# [Reading text]

.....

Nor is it obvious, as Plaintiff insists, that the additional claims did not come into existence until after Flores filed his administrative charge. Plaintiff argues that, because these claims stem from the filing of the administrative charge, Defendant has demanded the impossible by expecting notice of this claim before it even happened. The Flores Complaint clearly alleges that he made repeated internal complaints to his employer before seeking agency intervention. In his administrative charge, Flores alleged that he had been subject to harassment for almost seven months preceding his complaint; that he "objected to the harassment in excess of twenty times;" and that the employer failed to take corrective action. Additionally, the Complaint alleges that "Flores and others complained about Diaz, Dana and Willis' sexual harassment of him to managers and to the human resources department, and Flores filed a charge of discrimination with EEOC alleging that he was harassed." Flores alleges that Pantropic retaliated against him not only for filing the administrative charge but also for making an internal complaint. An employee's participation in his employer's internal investigation is protected activity under the opposition clause of Title VII see EEOC v. Total Sys. Serv., Inc., 221 F.3d 1171, 1174 (11th Cir. 2000); accordingly, Flores's internal complaints, prior to his filing of the EEOC charge, could form the basis of his retaliation claim.
Flores Complaint ¶ 49 (Plaintiff's appendix 45) (emphasis added).
Based on the foregoing, it is hereby ORDERED AND ADJUDGED that Defendant's Motion for Final Summary Judgment be, and the same is, hereby GRANTED. It is further ORDERED that Plaintiff's Cross-Motion for Summary Judgment is DENIED.
This case is CLOSED. All pending Motions are DENIED as MOOT.

.....

# [About this task]
From the court ruling on the Flores retaliation claim, list the three allegations given in the sentence that begins "In his administrative charge, Flores alleged".

.....

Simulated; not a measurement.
{"formula": "La3BiO3", "space_group": "C2/m", "property": "Raman spectrum", "method": {"name": "harmonic modes at Γ, from force constants, Born charges and Raman tensors by perturbation theory in r²SCAN, with Placzek's formula for a powder's areas at 532 nm and 300 K, off resonance", "program": "The DFT code, with our own scripts for the modes, their symmetries and their areas", "known_error": "In our tests on 40 insulators, half of 110 measured Raman lines were met within 1.4%, and nine in ten within 7%; the line of largest area was the one that is measured strongest in 8 of 10 crystals (whose spectra we took from memory), and no efficiency was set against a measured one."}, "notes": ["Strongest means of largest area. Widths aren't calculated, and a narrow line may stand taller.", "Only a few kinds of bond are examined in naming a mode's motion, so it may also stretch others.", "The vibrations are calculated without spin–orbit coupling, which can shift them with such heavy atoms.", "The remaining notes are on the crystal's structure and ground state.", "With spin–orbit coupling a gap in r²SCAN is usually too narrow, so it needn't be nearer the real one than the gap without."], "caution": "Some of these results are doubtful; see the notes after them.", "structure": {"cell": {"a": 13.943, "b": 4.163, "c": 12.409, "beta": 118.79}, "sites": [["La", "4i", 0.1207, 0, 0.4427], ["La", "4i", 0.1285, 0, 0.9021], ["La", "4i", 0.3492, 0, 0.7954], ["Bi", "4i", 0.3768, 0, 0.3171], ["O", "4i", 0.0631, 0, 0.2009], ["O", "4i", 0.3105, 0, 0.5898], ["O", "4i", 0.341, 0, 0.9888]], "relaxed_in": "r²SCAN", "starting_structure": "a guess, made by putting other elements into another crystal's structure, and relaxing or resizing it with learned potentials"}, "values": {"lines_allowed_by_symmetry": 21, "strongest_line_cm-1": 258, "strongest_line_percent_of_area": 32, "strongest_line_efficiency_1e-9_per_cm_per_sr": 10000, "total_efficiency_1e-9_per_cm_per_sr": 32000, "lines": [{"frequency_cm-1": 44, "symmetry": "Ag", "area_percent_of_strongest": null, "kinetic_energy_and_motion": "La 57%, Bi 39%"}, {"frequency_cm-1": 57, "symmetry": "Bg", "area_percent_of_strongest": 7, "kinetic_energy_and_motion": "Bi 85%"}, {"frequency_cm-1": 68, "symmetry": "Ag", "area_percent_of_strongest": 3, "kinetic_energy_and_motion": "Bi 75%, La 24%"}, {"frequency_cm-1": 81, "symmetry": "Bg", "area_percent_of_strongest": 8, "kinetic_energy_and_motion": "La 83%"}, {"frequency_cm-1": 85, "symmetry": "Ag", "area_percent_of_strongest": 7, "kinetic_energy_and_motion": "La 54%, Bi 45%"}, {"frequency_cm-1": 97, "symmetry": "Ag", "area_percent_of_strongest": 13, "kinetic_energy_and_motion": "La 75%, Bi 22%"}, {"frequency_cm-1": 107, "symmetry": "Bg", "area_percent_of_strongest": 8, "kinetic_energy_and_motion": "La 95%"}, {"frequency_cm-1": 110, "symmetry": "Ag", "area_percent_of_strongest": 4, "kinetic_energy_and_motion": "La 87%"}, {"frequency_cm-1": 113, "symmetry": "Bg", "area_percent_of_strongest": "<1", "kinetic_energy_and_motion": "La 100%"}, {"frequency_cm-1": 126, "symmetry": "Ag", "area_percent_of_strongest": 75, "kinetic_energy_and_motion": "La 82%"}, {"frequency_cm-1": 142, "symmetry": "Ag", "area_percent_of_strongest": 16, "kinetic_energy_and_motion": "La 57%, O 41%"}, {"frequency_cm-1": 174, "symmetry": "Ag", "area_percent_of_strongest": 23, "kinetic_energy_and_motion": "La 94%"}, {"frequency_cm-1": 230, "symmetry": "Ag", "area_percent_of_strongest": 13, "kinetic_energy_and_motion": "O 54%, La 46%"}, {"frequency_cm-1": 258, "symmetry": "Ag", "area_percent_of_strongest": 100, "kinetic_energy_and_motion": "O 86%"}, {"frequency_cm-1": 291, "symmetry": "Bg", "area_percent_of_strongest": "<1", "kinetic_energy_and_motion": "O 97%; stretches La–O"}, {"frequency_cm-1": 303, "symmetry": "Ag", "area_percent_of_strongest": 8, "kinetic_energy_and_motion": "O 97%; stretches La–O"}, {"frequency_cm-1": 308, "symmetry": "Bg", "area_percent_of_strongest": "<1", "kinetic_energy_and_motion": "O 95%; stretches La–O"}, {"frequency_cm-1": 323, "symmetry": "Ag", "area_percent_of_strongest": 4, "kinetic_energy_and_motion": "O 97%; stretches La–O"}, {"frequency_cm-1": 361, "symmetry": "Bg", "area_percent_of_strongest": 1, "kinetic_energy_and_motion": "O 100%; stretches La–O"}, {"frequency_cm-1": 399, "symmetry": "Ag", "area_percent_of_strongest": 13, "kinetic_energy_and_motion": "O 95%; stretches La–O"}, {"frequency_cm-1": 458, "symmetry": "Ag", "area_percent_of_strongest": 7, "kinetic_energy_and_motion": "O 99%; stretches La–O"}], "optical_modes_by_where_symmetry_allows_them": {"Raman": "14Ag + 7Bg", "infrared": "6Au + 12Bu"}, "mean_electronic_permittivity": 8.93}, "ground_state": {"method": "r²SCAN", "program": "dft", "energy_above_hull_meV_per_atom": 0, "magnetic_order": "none"}, "notes_on_the_results": {"notes": ["Its lines under 50 cm⁻¹ aren't counted among the strongest, in the shares or in the efficiencies. They lie close to the laser's own line, and their areas go nearly as the inverse square of an unsure frequency. As calculated, and in percent of the strongest line above 50 cm⁻¹, the area is 3 at 44 cm⁻¹.", "The line at 126 cm⁻¹ is 75% as strong as the strongest, so the calculation's error could make them change places.", "In the vibration at 258 cm⁻¹, with the largest move of an atom taken as 0.1 Å, the first-order changes of length include −0.02 to +0.09 Å for La–O (2.34 to 2.71 Å long, and changing most at 2.71).", "For the three strongest lines above 50 cm⁻¹, the sites with at least 15% of the kinetic energy are: O1 (45%) and O3 (36%) in the Ag line at 258 cm⁻¹; La2 (52%) and La3 (22%) in the Ag line at 126 cm⁻¹; La1 (81%) in the Ag line at 174 cm⁻¹. An element's sites are numbered in the structure's order.", "With a least direct gap of only 0.98 eV in r²SCAN, the Raman strengths are rough, and in our test a gap of 1.2 eV gave ZnO the wrong strongest line. They grow fast as a gap narrows, so any error in the gap shows in them, and a laser of 2.33 eV that is near the real gap, or above it, gives other strengths, by resonance.", "A separate calculation of its harmonic spectrum, by frozen waves, found no imaginary mode at its own wavevectors.", "The remaining notes are on the crystal's structure and ground state.", "At its size, the gap in r²SCAN is typically 20 to 40% too narrow, by our tests, and can be under half the real one."]}, "run_times": {"this_property": ["r²SCAN DFPT Γ-point phonons, permittivity and Born charges with their ground state (14 atoms, 80 k-points, 405-point k-mesh for the density and further k-points of its own for the field's response): 4.2 min on 16 vCPUs (AMD EPYC).", "r²SCAN DFPT Raman tensors and χ⁽²⁾ with their ground state (14 atoms, 72 k-points, 845-point k-mesh for the density and further k-points of its own for the field's response): 42 min on 16 vCPUs (AMD EPYC).", "Together these used 12 vCPU-hours."]}}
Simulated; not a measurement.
{"formula": "BaMg3TiN4", "space_group": "Cm", "property": "lattice thermal conductivity", "of": {"temperature_K": 300}, "method": {"name": "the phonons' Boltzmann equation with three-phonon, four-phonon and isotope scattering, and wave-like tunnelling between branches, on forces from r²SCAN", "program": "The DFT code, phono3py 4.13 and FourPhonon 1.3, with our own scripts for the force constants", "known_error": "In our test of r²SCAN near 300 K on 44 crystals that are bonded in three dimensions, it lay typically 13% above single crystals' measured values and 50% above polycrystals', and one in ten was off by a factor of 2."}, "notes": ["The crystal is taken as perfectly ordered, and any mixing of its elements on one kind of site, as in a solid solution, would usually lower the conductivity, and greatly if their masses differ widely.", "The conductivity is a mean over directions, for the perfect lattice as it is at 0 K, whether or not that survives to this temperature.", "The force constants were fitted to the forces in 158 randomly displaced supercells, with Born charges found by perturbation theory with r²SCAN.", "The strongest bonds set the cubic forces' share, which says little of a loosely held atom.", "The carriers' medians are weighted by the heat that each mode carries, and that of the free path needn't be the product of the other two. These medians follow whichever modes still carry the heat, so more scattering can raise them.", "Branches are counted from the lowest at each wavevector.", "The phonons' mesh has 1,050 wavevectors, and a listed mode's share of the heat is that of all its equivalent wavevectors together. The modes nearest Γ also stand for the longer waves that the mesh misses, so their shares, and those of the lowest frequencies, depend on the mesh.", "Tunnelling between branches is in the conductivity, and is left out of the shares of the heat and of the medians.", "Wavevectors q are in the reciprocal axes of the conventional cell.", "The remaining notes are on the crystal's structure and ground state.", "The gap in r²SCAN is typically 20 to 30% too narrow, by our tests."], "values": {"conductivity_W_per_m_K": 8.2, "conductivity_by_axis_W_per_m_K": {"a": 6.8, "b": 12, "c": 6.8}, "principal_conductivities_W_per_m_K": [5.9, 6.9, 12], "isotopically_pure_conductivity_W_per_m_K": 8.4, "conductivity_in_100_nm_grains_W_per_m_K": 5.3, "conductivity_by_axis_within_one_100_nm_grain_W_per_m_K": {"a": 4.2, "b": 8.0, "c": 4.1}, "frequency_below_which_heat_is_carried_in_100_nm_grains_cm-1": {"50%": 146, "90%": 343}, "percent_of_heat_by_the_lowest_three_branches_in_100_nm_grains": 44, "lattice_thermal_diffusivity_mm2_per_s": 3.6, "isochoric_heat_capacity_MJ_per_m3_K": 2.27, "heat_carriers": {"median_free_path_nm": 28, "median_speed_km_per_s": 3.1, "median_lifetime_ps": 11, "percent_of_heat_capacity_that_carries_half_the_heat": 1.2}, "frequency_below_which_heat_is_carried_cm-1": {"50%": 70, "90%": 308}, "percent_of_heat_by_frequency_cm-1": {"0 to 50": 32, "50 to 100": 28, "100 to 150": 7, "150 to 200": 10, "200 to 250": 9, "250 to 300": 4, "300 to 350": 5, "350 to 400": 2, "over 400": 4}, "percent_of_heat_by_branch": {"1": 21, "2": 20, "3": 21, "4": 5, "5": 6, "6": 6, "7 to 27": 22}, "modes_that_carry_the_most_heat": [{"branch": 3, "at": "q = (0, 1/15, 0)", "equivalent_wavevectors": 2, "frequency_cm-1": 44, "speed_km_per_s": 6.3, "lifetime_ps": 87, "percent_of_heat": 4.9}, {"branch": 3, "at": "q = (1/5, 0, −1/7)", "equivalent_wavevectors": 2, "frequency_cm-1": 41, "speed_km_per_s": 6.4, "lifetime_ps": 52, "percent_of_heat": 2.8}, {"branch": 3, "at": "q = (1/5, 1/15, −1/7)", "equivalent_wavevectors": 4, "frequency_cm-1": 61, "speed_km_per_s": 5.5, "lifetime_ps": 31, "percent_of_heat": 2.2}, {"branch": 2, "at": "q = (0, 1/15, 0)", "equivalent_wavevectors": 2, "frequency_cm-1": 29, "speed_km_per_s": 4.4, "lifetime_ps": 73, "percent_of_heat": 2.0}, {"branch": 1, "at": "q = (1/5, 1/15, −1/7)", "equivalent_wavevectors": 4, "frequency_cm-1": 31, "speed_km_per_s": 3.7, "lifetime_ps": 59, "percent_of_heat": 1.9}, {"branch": 2, "at": "q = (1/5, 0, −1/7)", "equivalent_wavevectors": 2, "frequency_cm-1": 27, "speed_km_per_s": 4.1, "lifetime_ps": 83, "percent_of_heat": 1.8}, {"branch": 1, "at": "q = (0, 1/15, 0)", "equivalent_wavevectors": 2, "frequency_cm-1": 23, "speed_km_per_s": 3.9, "lifetime_ps": 75, "percent_of_heat": 1.6}, {"branch": 1, "at": "q = (1/5, 1/15, 0)", "equivalent_wavevectors": 4, "frequency_cm-1": 36, "speed_km_per_s": 3.5, "lifetime_ps": 47, "percent_of_heat": 1.5}], "heat_capacity_weighted_anharmonic_linewidth_percent_of_frequency": 1.2, "cubic_forces_at_classical_thermal_displacements_percent_of_harmonic": 15, "four_phonon_percent_of_heat_carrying_phonons_scattering": 4, "tunnelling_percent_of_conductivity": 3}, "structure": {"cell": {"a": 11.807, "b": 3.516, "c": 8.434, "beta": 134.28}, "sites": [["Ba", "2a", 0, 0, 0], ["Mg", "2a", 0.1848, 0, 0.5553], ["Mg", "2a", 0.3748, 0, 0.1948], ["Mg", "2a", 0.651, 0, 0.8303], ["Ti", "2a", 0.8204, 0, 0.4572], ["N", "2a", 0.2541, 0, 0.8546], ["N", "2a", 0.4044, 0, 0.6183], ["N", "2a", 0.62, 0, 0.3696], ["N", "2a", 0.7781, 0, 0.1967]], "relaxed_in": "r²SCAN", "starting_structure": "a calculated one, made by putting other elements into a structure from the Materials Project or the Crystallography Open Database and relaxing it with the learned potential PET-OMat"}, "ground_state": {"method": "r²SCAN", "program": "dft", "energy_above_hull_meV_per_atom": 0, "magnetic_order": "none"}, "notes_on_the_results": {"notes": ["The direction of the lowest principal value lies 22° from the normal to a and b.", "The conductivity would be 5% higher without four-phonon scattering, and 2% lower in the relaxation-time approximation.", "Our own correction for the longest sound waves, which phono3py's mesh samples poorly, gives 13% of the conductivity.", "The grains' walls are taken to scatter every phonon. The conductivity in grains includes 0.22 W/(m K) of tunnelling, which was calculated again with the walls' scattering added to the modes' widths. The values by axis within one grain include tunnelling.", "By the fitted force constants, the lowest optical mode at Γ is 89 cm⁻¹, moving the atoms mostly along b, with 56% of its kinetic energy on Ba, 17% on Mg, 14% on N and 12% on Ti; and the lowest mode of the waves that double the cell, at q = (0, 0, 1/2), is 62 cm⁻¹, moving the atoms mostly along b, with 97% of its kinetic energy on Ba. A mode can be low because its atoms are heavy, so these shares needn't show which atom is held most loosely.", "A separate calculation of its harmonic spectrum, by frozen waves, found no imaginary mode at its own wavevectors."]}, "run_times": {"this_property": ["Drawing of randomly displaced supercells: 2 s on 4 vCPUs (AMD EPYC).", "r²SCAN single point, 160 runs: from 8 s (27 atoms, 2×2×2 k-mesh) to 25 s (45 atoms, 2×2×2 k-mesh) on 4 vCPUs (AMD EPYC), summing to 42 min.", "r²SCAN single point, 2 runs (45 atoms, 12 k-points): 12 s each on 16 vCPUs (AMD EPYC).", "r²SCAN DFPT permittivity and Born charges with their ground state (9 atoms, 144 k-points, further k-points of its own for the field's response): 11 s on 16 vCPUs (AMD EPYC).", "phono3py and FourPhonon, phonon Boltzmann transport with three-phonon scattering and randomly sampled four-phonon processes, after a fit of force constants to given forces (9 atoms, 1,050 three-phonon q-points): 6.0 min on 16 vCPUs (AMD EPYC).", "Together these used 4.5 vCPU-hours."]}}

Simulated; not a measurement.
{"formula": "PdPtCu6", "space_group": "P4/mmm", "property": "relaxed structure and formation energy", "method": {"name": "r²SCAN", "program": "dft", "known_error": "On alloys and other crystals with few anions or none in our tests, it missed measured formation enthalpies by 0.05 eV per atom and volumes by 1.5% on average. Its competing phases and elements may have used any of our builds. Put on one zero, their energies agreed within 0.13 meV per atom in nine of ten, but about one magnetic run in fifty ended in another state."}, "notes": ["A learned potential took the relaxation's first steps, and DFT finished it. No distortion of lower symmetry was looked for, except any that an order of spins or orbitals brings, so the crystal may be unstable against one.", "The values with spin–orbit coupling rest on a further run, with no atom moved. All the others leave it out.", "The hull is built from a list of measured and predicted phases of these elements, in the same method. Most of those were relaxed by a learned potential and then loosely by DFT, which in a few left the potential's cell as it was.", "In our tests the cohesive energies of 22 transition metals missed by 0.4 eV per atom on average, and a compound carries its elements' errors in proportion.", "The states at the Fermi level are averaged over about 0.1 eV.", "A label such as Cu1 counts that element's sites, in the structure's order.", "The formation energy is relative to fcc Pd (ferromagnetic in r²SCAN, unlike the real metal; the moments lower that metal by about 10 meV per Pd atom), fcc Pt and fcc Cu.", "Our list of phases has no other structure of this formula, so none was compared."], "values": {"formation_energy_eV_per_atom": -0.128, "energy_above_hull_meV_per_atom": 3, "cohesive_energy_eV_per_atom": 4.27, "band_gap_eV": 0.0, "states_at_fermi_level_per_eV_per_atom": 0.38, "unenhanced_sommerfeld_coefficient_mJ_per_K2_per_mol_of_atoms": 0.9, "density_g_per_cm3": 11.39, "volume_Å3_per_atom": 12.44, "magnetic_order": "none", "formation_energy_with_spin_orbit_eV_per_atom": -0.121, "band_gap_with_spin_orbit_eV": 0.0, "states_at_fermi_level_with_spin_orbit_per_eV_per_atom": 0.4, "dimensions_of_bonding": 3, "is_polar": false, "nearest_neighbours_Å": {"Cu–Cu": 2.6, "Pd–Cu": 2.6, "Pt–Cu": 2.6}, "neighbours": {"Pd": "12 Cu at 2.60 Å [cuboctahedron]", "Pt": "12 Cu at 2.60 Å [cuboctahedron]", "Cu1": "8 Cu at 2.60 Å and 4 Pd at 2.60 Å [cuboctahedron]", "Cu2": "4 Pt at 2.60 Å and 8 Cu at 2.60 Å [cuboctahedron]", "Cu3": "2 Pd at 2.60 Å, 8 Cu at 2.60 Å and 2 Pt at 2.60 Å [cuboctahedron]"}, "shortest_distances_of_other_pairs_Å": {"Pd–Pd": 3.68, "Pt–Pt": 3.68, "Pd–Pt": 3.68}, "lowest_mixture_of_other_formulas": [{"formula": "PdCu3", "space_group": "P4/mmm", "share_of_atoms": 0.5, "formation_energy_eV_per_atom": -0.102, "structure_is_from": "the Materials Project"}, {"formula": "PtCu3", "space_group": "P4/mmm", "share_of_atoms": 0.5, "formation_energy_eV_per_atom": -0.16, "structure_is_by_analogy": true}], "energy_above_that_mixture_meV_per_atom": 3}, "structure": {"cell": {"a": 3.677, "c": 7.363}, "sites": [["Pd", "1a", 0, 0, 0], ["Pt", "1b", 0, 0, 0.5], ["Cu", "1c", 0.5, 0.5, 0], ["Cu", "1d", 0.5, 0.5, 0.5], ["Cu", "4i", 0, 0.5, 0.2496]], "relaxed_in": "r²SCAN", "before_relaxation": {"source": "a calculated one from the Alexandria database", "space_group": "P4/mmm", "cell": {"a": 3.723, "c": 7.449}, "sites": [["Pd", "1a", 0, 0, 0], ["Pt", "1b", 0, 0, 0.5], ["Cu", "1c", 0.5, 0.5, 0], ["Cu", "1d", 0.5, 0.5, 0.5], ["Cu", "4i", 0, 0.5, 0.2501]]}}, "notes_on_the_results": {"notes": ["The relaxed crystal is itself among the listed phases, one from Alexandria.", "No lower state came from starting with parallel spins."]}, "run_times": {"relaxation_and_ground_state": ["The learned potential PET-MAD, first guess at the structure, which DFT may not use (8 atoms): 11 s on 4 vCPUs (Intel Xeon).", "r²SCAN single point, 5 runs (8 atoms): from 8 s (300 k-points, light settings) to 18 s (968 k-points) on 4 vCPUs (AMD EPYC), summing to 59 s.", "r²SCAN relaxation (8 atoms, 384 k-points, 4 steps): 15 s on 4 vCPUs (AMD EPYC).", "r²SCAN single point with band energies (8 atoms, 432 k-points, bands at 205 k-points): 21 s on 4 vCPUs (AMD EPYC).", "r²SCAN single point with density of states (8 atoms, 216 k-points, 1,728-point k-mesh for the density of states): 21 s on 4 vCPUs (AMD EPYC).", "r²SCAN+SOC single point with density of states (8 atoms, 216 k-points, 1,728-point k-mesh for the density of states): 26 s on 16 vCPUs (AMD EPYC).", "Together these used 15 vCPU-minutes."]}}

.....

# [Output below]
- He had been subject to harassment for almost seven months preceding his complaint.
- He "objected to the harassment in excess of twenty times."
- The employer failed to take corrective action.